Ladybug Lil Wins An Awar

Just learned that my picture book, The Ladybug Known as Lil, won the Bronze Award in the prestigious Royal Palm Literary Awards (RPLA) competition given by the Florida Writer’s Association (FWA). The 2019 awards were announced at FWA’s four-day annual conference in Altamonte Springs, Florida. 

The Royal Palm Literary Awards competition is a service of the Florida Writers Association established to recognize excellence in its members published and unpublished works while providing objective and constructive written assessments for all entrants.  I’ve had good results with this organization and the contest!

Chris Coward, RPLA chairperson, declared, “This year was the most competitive RPLA we’ve ever had,” In all, there were 513 qualified submissions in 28 adult genres and 5 youth genres, with published and unpublished entries considered separately.

The Ladybug Known as Lil, won the Bronze award for Unpublished Children’s Picture Books.  My other entry, Danny the Dragon, was a Finalist in the Published Children’s Picture Books.

Mouse in the Manager was a Finalist in the 2015 RPLA, and Tommie Turtle’s Secret was best Children’s Picture Book and Book of the Year in 2008. All three books have been endorsed by the American Dyslexia Association for easy reading for children.

In case you’ve forgotten the story of Ladybug Lil — Ladybug Lil, star singer at the Pumpkin Club, rides her roach through the night to find sheriff Bugaboo, and ride with the posse to save Pumpkin Town from the invasion of the dreaded Aphid Gang.
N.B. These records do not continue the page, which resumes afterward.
* Li4Tb3DyO8 (space group Cmm2): ML-DFT-r2SCAN (remark: 4f levels left out) estimated logarithmic volume derivative of the minimum direct bandgap -1.9 eV
* trigonal Li<sub>2</sub>TiTe<sub>2</sub>H<sub>6</sub>O<sub>8</sub> (space group P3m1): ML-r2SCAN+rVV10 estimated logarithmic volume derivative of the minimum direct bandgap 1.3 eV
* trigonal LaAgZnF<sub>6</sub> (space group P-31c): ML-DFT-r2SCAN estimated logarithmic volume derivative of the minimum direct bandgap 1.6 eV
* monoclinic SrCaZr<sub>2</sub>O<sub>6</sub> (space group Pm): ML-DFT-r2SCAN estimated logarithmic volume derivative of the minimum direct bandgap -2.1 eV
* Ba2Ca3Ga14SbP25 (space group R3m): ML-DFT-r2SCAN estimated logarithmic volume derivative of the minimum direct bandgap -1.3 eV
* orthorhombic SrTm<sub>2</sub>O<sub>4</sub> (space group Pnma): ML-DFT-r2SCAN (remark: 4f levels left out) estimated logarithmic volume derivative of the minimum direct bandgap 0.4 eV
* EuMn(CO3)2 (space group R-3): ML-DFT-r2SCAN estimated logarithmic volume derivative of the minimum direct bandgap 3.9 eV
* Cr3SnAs6O25 (space group Pm): ML-DFT-r2SCAN estimated logarithmic volume derivative of the minimum direct bandgap -0.6 eV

There is an extensive THINGS TO LEARN section with information about the insects in the story.  It’s a good introduction to entomology, the study of insects.

Visit for information about my award winning books.

4 thoughts on “Ladybug Lil Wins An Award

  1. Kim Grant

    Very timely book UNC because recently the New York Times had an article on scientists just noticing that insects have been on a radical decline that is just being studied. A scientist first noticed that the windshiels on cars were completely clean in the summer, unlike the mess they used to be (this is in Germany I think) and the same has happened in Michigan. I think they are now looking to see if it is linked to the big decline in the bird population. If these new generations can can learn about the value of even bugs at the age of your target audience, you’ve accomplished something important.